Later, after all the images and depth maps are created, all the images will be resized to a size of 224x224.
#### Sample background images

### Background removal from foregrounds
All the downloaded foreground images should have a transparent background in order to overlay them on top of background images.
For removing backgrounds, the open-source software **GIMP - GNU Image Manipulation Program** can be used. Steps for removing background using GIMP has been shown below:

Images are exported as PNG because it allows the image to have a transparent background.
#### Sample foreground images

### Mask creation for foregrounds
#### Concept of alpha channel
- There is an alpha channel in the in foreground images which specifies the opacity for a color. After adding transparent backgrounds to the images in _GIMP_, the alpha parameter ranges from 0 (fully transparent) to 255 (fully opaque).
- The alpha channel in foreground images has pixel value set to 0 wherever transparency is present.
- After adding transparency to images in _GIMP_, the background color of the image is set to white (i.e. pixels values in RGB channel are equal to 255) which is hidden with the help of the alpha channel.
#### Creating mask
- The pixels in the foreground image are set to 255 (white) where the object is present and rest of the pixels (background) are set to 0 (black).
- The non-zero values in the alpha channel are set to 255, this ensures full opaqueness of the object mask in the image.
#### Sample foreground masks

### Resizing foregrounds
All the foreground images are resized to have a fixed height of 340.
Since the background image is of fixed dimension 704x704, the foreground that has to be overlayed on top of it should be in proportion.
Also in order to maintain the aspect ratio of the foreground, we find the corresponding width with respect to a height of 340 and then resize it to (340, new_width).

•••

WHAT YOU ARE ASKED TO DO: According to the image preparation text above, why are the images exported as PNG?

GIVEN INFORMATION:
•••

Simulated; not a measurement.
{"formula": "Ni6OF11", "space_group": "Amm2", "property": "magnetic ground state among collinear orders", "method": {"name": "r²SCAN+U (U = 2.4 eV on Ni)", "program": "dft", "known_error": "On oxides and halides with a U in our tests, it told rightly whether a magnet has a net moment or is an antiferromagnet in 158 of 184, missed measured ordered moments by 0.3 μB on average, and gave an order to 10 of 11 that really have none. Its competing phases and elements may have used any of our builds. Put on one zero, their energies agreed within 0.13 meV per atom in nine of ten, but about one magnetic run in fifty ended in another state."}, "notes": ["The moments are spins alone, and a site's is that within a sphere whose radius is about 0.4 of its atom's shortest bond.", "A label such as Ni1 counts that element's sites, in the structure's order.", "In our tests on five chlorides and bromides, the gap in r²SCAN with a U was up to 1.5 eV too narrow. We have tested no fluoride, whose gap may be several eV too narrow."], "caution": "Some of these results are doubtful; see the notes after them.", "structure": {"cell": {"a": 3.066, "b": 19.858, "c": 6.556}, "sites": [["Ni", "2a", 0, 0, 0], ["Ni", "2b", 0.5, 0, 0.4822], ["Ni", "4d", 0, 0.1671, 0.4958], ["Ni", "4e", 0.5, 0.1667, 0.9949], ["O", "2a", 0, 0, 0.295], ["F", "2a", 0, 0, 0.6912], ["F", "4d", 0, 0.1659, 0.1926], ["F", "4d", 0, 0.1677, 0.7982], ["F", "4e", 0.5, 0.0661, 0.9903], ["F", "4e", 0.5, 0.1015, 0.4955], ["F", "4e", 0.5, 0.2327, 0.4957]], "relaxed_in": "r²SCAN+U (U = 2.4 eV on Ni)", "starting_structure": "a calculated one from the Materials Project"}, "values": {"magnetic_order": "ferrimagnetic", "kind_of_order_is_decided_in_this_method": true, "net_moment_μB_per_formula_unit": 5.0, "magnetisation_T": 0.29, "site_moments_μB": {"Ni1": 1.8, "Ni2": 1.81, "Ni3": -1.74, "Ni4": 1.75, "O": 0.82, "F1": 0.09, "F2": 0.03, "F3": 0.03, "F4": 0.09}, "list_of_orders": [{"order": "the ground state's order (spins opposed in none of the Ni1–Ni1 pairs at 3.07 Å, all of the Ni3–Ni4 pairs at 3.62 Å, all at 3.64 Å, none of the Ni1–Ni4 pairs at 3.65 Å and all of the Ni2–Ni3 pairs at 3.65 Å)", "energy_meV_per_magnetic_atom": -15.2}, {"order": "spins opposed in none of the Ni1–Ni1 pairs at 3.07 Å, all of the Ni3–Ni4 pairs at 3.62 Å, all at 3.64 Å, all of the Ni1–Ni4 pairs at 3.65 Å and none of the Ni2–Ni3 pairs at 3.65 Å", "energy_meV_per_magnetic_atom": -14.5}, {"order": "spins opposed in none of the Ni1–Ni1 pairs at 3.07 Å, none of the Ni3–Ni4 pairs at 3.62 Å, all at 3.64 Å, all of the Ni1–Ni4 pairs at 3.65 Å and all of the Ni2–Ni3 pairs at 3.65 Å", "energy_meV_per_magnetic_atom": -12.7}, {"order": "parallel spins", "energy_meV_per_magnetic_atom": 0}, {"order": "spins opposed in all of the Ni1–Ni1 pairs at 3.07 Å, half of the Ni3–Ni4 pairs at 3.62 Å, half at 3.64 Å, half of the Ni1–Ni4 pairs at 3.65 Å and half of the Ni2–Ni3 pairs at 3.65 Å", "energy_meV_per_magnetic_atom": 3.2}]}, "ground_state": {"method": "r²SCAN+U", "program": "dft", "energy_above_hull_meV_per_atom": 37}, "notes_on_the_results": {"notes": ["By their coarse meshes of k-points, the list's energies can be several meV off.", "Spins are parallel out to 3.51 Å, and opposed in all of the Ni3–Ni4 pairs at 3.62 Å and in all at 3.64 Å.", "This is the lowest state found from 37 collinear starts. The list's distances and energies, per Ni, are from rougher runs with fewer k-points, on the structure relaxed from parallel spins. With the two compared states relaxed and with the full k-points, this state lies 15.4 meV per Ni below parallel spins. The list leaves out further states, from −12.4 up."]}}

•••

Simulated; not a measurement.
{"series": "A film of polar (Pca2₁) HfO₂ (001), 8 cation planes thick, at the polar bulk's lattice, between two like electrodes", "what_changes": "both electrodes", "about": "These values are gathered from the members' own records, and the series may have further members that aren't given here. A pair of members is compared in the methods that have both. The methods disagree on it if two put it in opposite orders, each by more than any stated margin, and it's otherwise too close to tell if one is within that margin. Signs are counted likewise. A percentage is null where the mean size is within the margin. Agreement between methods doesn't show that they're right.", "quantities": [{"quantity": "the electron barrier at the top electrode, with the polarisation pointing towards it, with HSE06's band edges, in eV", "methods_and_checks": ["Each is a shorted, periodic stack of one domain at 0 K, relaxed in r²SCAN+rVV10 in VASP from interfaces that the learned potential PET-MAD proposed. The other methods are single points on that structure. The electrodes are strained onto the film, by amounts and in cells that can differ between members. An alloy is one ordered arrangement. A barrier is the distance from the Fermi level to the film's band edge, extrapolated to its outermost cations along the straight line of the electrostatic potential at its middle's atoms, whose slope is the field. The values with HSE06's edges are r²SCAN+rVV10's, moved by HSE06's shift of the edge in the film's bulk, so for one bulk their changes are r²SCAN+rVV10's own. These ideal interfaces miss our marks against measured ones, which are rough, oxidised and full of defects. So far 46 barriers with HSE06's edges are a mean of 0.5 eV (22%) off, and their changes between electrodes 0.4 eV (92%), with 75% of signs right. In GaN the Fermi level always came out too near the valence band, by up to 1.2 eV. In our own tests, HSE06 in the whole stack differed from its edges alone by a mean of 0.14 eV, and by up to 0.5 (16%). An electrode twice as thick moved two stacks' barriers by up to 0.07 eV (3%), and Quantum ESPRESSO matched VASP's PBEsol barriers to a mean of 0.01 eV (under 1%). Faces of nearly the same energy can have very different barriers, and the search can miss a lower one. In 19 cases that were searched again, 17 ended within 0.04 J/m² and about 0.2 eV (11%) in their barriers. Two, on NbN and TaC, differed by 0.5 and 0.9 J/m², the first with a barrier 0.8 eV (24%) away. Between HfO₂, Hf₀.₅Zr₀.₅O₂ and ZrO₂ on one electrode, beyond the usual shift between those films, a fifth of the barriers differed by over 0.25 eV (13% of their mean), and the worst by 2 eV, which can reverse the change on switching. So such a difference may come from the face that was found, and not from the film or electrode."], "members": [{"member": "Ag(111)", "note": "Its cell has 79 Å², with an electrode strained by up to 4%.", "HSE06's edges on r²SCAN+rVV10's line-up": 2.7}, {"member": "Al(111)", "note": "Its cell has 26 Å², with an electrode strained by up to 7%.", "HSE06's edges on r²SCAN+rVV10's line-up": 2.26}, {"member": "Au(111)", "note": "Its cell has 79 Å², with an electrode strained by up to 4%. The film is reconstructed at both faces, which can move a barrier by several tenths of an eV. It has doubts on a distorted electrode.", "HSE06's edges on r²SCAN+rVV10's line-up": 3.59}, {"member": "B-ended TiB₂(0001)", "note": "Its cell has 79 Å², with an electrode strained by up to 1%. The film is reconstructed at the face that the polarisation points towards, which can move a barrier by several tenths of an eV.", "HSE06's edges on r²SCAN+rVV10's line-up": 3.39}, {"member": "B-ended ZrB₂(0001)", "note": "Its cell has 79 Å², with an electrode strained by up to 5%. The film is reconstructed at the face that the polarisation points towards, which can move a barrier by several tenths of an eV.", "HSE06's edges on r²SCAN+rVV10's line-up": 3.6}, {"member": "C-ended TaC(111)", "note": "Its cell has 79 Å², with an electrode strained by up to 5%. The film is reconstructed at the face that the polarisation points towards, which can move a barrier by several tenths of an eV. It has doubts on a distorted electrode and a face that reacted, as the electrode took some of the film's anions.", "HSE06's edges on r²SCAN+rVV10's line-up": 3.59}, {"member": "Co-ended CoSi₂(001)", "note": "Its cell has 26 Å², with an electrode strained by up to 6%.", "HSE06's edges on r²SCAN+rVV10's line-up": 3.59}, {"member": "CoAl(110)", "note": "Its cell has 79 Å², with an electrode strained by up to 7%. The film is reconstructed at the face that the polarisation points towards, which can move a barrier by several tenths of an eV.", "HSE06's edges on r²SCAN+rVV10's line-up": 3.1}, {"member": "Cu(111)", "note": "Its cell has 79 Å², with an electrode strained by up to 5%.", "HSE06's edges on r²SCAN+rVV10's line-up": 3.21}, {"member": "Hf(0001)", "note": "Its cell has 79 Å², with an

•••

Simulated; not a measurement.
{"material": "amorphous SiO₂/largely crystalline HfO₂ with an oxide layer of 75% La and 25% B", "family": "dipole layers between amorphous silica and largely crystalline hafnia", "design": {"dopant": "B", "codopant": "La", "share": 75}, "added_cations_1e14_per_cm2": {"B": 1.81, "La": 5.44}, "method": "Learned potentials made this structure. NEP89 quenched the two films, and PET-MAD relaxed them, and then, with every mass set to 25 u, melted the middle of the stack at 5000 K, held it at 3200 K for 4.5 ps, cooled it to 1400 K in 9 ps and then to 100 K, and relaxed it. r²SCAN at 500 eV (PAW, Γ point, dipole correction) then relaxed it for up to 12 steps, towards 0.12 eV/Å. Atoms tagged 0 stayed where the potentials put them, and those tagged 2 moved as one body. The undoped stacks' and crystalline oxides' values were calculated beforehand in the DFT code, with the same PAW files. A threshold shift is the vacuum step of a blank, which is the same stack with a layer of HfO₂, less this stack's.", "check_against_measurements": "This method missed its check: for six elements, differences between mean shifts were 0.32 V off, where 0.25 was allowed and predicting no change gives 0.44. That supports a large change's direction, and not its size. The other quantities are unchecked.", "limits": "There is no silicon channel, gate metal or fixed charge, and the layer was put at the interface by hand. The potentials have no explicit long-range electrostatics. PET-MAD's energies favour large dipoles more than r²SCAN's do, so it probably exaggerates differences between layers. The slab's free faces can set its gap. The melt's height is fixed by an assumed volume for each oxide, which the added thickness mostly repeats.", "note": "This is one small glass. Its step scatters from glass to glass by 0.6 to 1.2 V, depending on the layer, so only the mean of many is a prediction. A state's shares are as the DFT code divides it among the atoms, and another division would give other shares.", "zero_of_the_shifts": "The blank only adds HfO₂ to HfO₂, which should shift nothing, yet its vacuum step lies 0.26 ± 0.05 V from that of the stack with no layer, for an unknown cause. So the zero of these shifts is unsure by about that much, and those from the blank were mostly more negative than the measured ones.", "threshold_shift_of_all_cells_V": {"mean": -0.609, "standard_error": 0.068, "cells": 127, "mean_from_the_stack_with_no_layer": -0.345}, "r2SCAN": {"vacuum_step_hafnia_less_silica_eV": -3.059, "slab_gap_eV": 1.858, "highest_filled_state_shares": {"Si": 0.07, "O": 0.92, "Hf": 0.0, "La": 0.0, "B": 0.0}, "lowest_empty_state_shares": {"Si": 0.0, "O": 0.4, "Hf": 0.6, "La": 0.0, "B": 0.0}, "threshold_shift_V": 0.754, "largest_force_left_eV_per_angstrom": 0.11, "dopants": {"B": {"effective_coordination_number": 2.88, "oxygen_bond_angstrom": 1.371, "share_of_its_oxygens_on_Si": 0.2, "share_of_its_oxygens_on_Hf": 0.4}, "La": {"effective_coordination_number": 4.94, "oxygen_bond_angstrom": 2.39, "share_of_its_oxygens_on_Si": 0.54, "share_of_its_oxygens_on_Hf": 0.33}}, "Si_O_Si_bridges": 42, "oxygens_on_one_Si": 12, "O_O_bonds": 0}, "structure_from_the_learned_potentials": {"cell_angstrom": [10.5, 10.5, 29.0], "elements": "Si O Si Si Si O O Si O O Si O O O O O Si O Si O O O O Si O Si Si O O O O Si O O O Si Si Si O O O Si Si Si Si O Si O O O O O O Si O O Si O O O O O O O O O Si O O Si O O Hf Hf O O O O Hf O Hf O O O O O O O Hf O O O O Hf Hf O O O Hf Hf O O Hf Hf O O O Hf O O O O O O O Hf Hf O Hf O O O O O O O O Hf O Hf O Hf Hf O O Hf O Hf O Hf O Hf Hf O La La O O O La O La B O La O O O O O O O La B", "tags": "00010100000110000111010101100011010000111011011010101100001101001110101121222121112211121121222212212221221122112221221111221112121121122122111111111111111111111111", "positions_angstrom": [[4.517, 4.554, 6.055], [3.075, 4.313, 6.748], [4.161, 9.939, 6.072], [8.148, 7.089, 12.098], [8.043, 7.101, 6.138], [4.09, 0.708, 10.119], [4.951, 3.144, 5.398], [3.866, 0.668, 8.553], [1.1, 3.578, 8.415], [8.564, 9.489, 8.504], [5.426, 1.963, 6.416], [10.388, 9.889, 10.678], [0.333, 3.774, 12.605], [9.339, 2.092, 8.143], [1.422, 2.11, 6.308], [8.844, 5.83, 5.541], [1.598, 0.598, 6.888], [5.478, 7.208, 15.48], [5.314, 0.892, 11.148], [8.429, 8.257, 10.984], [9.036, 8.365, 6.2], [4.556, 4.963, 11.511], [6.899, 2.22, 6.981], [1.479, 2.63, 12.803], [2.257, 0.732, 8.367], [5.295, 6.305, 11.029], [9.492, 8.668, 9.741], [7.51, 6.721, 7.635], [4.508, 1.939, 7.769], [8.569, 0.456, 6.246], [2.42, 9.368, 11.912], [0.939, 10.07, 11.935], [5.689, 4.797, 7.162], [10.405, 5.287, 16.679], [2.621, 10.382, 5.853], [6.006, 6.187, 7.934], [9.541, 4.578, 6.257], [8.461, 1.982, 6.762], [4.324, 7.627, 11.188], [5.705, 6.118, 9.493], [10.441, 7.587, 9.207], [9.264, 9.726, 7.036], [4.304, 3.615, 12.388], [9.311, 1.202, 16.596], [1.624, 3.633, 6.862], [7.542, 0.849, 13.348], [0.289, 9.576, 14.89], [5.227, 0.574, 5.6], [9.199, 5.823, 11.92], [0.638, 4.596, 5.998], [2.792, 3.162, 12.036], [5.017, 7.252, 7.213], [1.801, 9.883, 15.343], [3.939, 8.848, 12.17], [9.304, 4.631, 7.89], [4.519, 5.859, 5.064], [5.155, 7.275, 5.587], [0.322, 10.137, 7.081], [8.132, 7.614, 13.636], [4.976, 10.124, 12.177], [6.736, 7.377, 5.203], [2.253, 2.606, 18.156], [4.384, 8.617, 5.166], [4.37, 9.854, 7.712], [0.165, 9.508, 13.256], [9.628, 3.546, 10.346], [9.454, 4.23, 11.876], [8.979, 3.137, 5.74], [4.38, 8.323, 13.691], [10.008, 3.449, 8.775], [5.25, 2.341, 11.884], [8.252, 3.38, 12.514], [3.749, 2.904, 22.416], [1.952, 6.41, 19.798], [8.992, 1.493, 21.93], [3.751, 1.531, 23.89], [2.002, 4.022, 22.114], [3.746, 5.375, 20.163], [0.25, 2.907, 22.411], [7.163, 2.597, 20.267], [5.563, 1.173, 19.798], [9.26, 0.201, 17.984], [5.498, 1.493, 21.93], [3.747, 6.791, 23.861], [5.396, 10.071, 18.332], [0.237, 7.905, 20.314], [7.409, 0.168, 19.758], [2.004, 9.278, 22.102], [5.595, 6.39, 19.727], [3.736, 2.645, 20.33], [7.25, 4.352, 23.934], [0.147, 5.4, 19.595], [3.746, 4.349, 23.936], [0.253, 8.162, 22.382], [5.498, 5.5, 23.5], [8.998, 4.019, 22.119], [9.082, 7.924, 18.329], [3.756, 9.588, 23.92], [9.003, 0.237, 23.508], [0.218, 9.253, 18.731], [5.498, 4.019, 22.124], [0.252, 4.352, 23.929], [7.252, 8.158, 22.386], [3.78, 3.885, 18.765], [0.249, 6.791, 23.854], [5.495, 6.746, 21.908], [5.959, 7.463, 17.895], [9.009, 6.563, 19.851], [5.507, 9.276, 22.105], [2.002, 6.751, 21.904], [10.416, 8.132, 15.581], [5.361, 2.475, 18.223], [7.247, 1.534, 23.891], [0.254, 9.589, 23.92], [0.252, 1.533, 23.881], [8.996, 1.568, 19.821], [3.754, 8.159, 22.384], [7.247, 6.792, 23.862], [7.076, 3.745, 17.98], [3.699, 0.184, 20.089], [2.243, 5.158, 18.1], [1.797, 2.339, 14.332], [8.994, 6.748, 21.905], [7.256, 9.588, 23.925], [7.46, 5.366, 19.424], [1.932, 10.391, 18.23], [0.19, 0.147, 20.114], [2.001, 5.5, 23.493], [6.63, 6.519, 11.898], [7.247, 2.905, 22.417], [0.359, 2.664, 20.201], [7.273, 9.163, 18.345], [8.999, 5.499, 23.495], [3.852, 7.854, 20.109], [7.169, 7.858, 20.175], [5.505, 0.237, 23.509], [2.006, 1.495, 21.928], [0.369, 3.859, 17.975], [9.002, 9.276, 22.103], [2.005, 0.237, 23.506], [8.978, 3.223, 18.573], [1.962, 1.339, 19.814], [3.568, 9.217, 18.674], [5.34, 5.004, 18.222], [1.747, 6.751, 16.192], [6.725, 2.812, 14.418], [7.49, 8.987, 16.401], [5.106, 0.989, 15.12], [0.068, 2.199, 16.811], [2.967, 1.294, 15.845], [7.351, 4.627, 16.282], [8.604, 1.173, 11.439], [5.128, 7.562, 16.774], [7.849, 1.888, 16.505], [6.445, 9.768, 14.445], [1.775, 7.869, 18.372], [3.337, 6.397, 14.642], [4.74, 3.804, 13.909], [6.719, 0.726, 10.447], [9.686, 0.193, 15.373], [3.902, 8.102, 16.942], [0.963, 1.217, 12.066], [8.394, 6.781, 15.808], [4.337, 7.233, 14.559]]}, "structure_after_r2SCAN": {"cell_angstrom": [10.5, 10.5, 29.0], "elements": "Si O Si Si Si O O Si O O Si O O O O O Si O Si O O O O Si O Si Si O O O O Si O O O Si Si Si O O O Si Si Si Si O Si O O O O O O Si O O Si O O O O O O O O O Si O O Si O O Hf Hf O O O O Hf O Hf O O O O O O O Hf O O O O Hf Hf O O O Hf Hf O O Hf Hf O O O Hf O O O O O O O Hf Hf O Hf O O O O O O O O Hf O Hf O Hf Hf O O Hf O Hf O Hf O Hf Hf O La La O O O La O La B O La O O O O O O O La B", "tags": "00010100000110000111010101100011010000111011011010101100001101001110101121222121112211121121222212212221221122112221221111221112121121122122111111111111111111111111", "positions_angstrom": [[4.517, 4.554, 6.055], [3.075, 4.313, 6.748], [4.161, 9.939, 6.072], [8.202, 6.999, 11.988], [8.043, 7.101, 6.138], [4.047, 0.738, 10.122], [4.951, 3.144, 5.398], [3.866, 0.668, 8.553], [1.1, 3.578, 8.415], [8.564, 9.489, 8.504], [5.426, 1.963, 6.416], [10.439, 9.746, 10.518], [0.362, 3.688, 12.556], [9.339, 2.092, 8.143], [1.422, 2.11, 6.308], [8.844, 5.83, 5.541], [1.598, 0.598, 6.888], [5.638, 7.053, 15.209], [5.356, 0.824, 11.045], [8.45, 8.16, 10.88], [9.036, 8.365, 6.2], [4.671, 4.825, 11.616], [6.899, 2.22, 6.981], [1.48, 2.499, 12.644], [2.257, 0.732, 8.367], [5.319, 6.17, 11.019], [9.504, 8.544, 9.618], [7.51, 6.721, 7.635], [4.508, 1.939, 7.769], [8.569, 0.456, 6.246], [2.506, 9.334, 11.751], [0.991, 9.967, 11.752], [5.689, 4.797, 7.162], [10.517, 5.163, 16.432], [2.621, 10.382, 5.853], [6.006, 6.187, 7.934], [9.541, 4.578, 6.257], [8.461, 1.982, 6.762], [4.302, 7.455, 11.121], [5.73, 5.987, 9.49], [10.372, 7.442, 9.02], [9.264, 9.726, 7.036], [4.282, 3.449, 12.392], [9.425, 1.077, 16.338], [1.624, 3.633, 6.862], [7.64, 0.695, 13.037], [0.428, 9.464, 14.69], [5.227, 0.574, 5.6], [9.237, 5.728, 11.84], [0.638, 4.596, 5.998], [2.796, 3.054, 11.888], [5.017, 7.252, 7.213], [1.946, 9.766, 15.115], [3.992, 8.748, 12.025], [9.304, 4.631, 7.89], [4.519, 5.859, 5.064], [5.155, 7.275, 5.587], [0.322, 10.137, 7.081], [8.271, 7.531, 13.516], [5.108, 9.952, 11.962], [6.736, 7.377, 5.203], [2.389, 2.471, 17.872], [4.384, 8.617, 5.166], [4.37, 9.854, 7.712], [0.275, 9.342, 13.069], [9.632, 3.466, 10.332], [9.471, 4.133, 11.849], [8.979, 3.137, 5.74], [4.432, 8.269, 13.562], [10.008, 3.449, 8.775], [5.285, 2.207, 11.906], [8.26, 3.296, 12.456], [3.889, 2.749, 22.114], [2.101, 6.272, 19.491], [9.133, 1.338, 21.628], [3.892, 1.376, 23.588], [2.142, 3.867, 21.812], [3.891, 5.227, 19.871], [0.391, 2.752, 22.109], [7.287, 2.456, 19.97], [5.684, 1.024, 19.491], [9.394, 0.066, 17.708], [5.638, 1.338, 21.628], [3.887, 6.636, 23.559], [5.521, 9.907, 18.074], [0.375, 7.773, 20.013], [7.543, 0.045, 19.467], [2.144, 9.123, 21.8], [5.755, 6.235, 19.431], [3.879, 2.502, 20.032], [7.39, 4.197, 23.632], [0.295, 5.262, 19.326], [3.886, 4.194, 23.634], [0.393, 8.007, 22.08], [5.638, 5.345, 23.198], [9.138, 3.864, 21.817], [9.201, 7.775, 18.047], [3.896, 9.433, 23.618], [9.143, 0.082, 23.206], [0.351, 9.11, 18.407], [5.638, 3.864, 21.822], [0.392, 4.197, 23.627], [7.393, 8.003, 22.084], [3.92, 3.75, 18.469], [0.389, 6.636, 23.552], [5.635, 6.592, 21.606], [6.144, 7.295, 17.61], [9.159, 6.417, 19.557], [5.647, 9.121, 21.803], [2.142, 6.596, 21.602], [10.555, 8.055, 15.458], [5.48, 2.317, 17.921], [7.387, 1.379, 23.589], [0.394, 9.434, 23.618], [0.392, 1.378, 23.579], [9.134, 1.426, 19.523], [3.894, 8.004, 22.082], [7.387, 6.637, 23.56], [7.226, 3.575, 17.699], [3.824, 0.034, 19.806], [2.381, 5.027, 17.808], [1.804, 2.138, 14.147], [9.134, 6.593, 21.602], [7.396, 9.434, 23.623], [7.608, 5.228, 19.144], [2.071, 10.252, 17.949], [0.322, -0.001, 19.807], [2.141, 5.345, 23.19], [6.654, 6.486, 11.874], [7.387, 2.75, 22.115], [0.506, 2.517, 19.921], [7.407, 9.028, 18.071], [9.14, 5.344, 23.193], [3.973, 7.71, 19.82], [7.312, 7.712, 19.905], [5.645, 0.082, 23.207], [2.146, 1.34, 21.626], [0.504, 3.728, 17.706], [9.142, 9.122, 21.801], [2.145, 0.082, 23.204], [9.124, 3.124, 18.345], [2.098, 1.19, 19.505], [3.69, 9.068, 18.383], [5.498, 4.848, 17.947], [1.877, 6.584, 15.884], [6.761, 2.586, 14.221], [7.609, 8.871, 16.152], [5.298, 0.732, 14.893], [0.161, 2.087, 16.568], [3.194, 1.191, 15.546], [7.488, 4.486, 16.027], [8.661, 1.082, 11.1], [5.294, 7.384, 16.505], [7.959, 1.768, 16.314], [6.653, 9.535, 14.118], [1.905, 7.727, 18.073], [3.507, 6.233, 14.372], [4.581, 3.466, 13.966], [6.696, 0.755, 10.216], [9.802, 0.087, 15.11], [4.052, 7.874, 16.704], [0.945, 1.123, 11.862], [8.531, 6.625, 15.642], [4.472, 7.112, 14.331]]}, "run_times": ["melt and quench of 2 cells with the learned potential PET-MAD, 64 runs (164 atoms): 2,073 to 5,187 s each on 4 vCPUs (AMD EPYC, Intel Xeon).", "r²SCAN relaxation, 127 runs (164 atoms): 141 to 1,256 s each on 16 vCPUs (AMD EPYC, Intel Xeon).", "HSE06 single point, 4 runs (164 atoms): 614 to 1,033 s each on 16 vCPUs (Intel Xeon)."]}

•••

EXERCISE RESULT: PNG lets the images have a transparent background.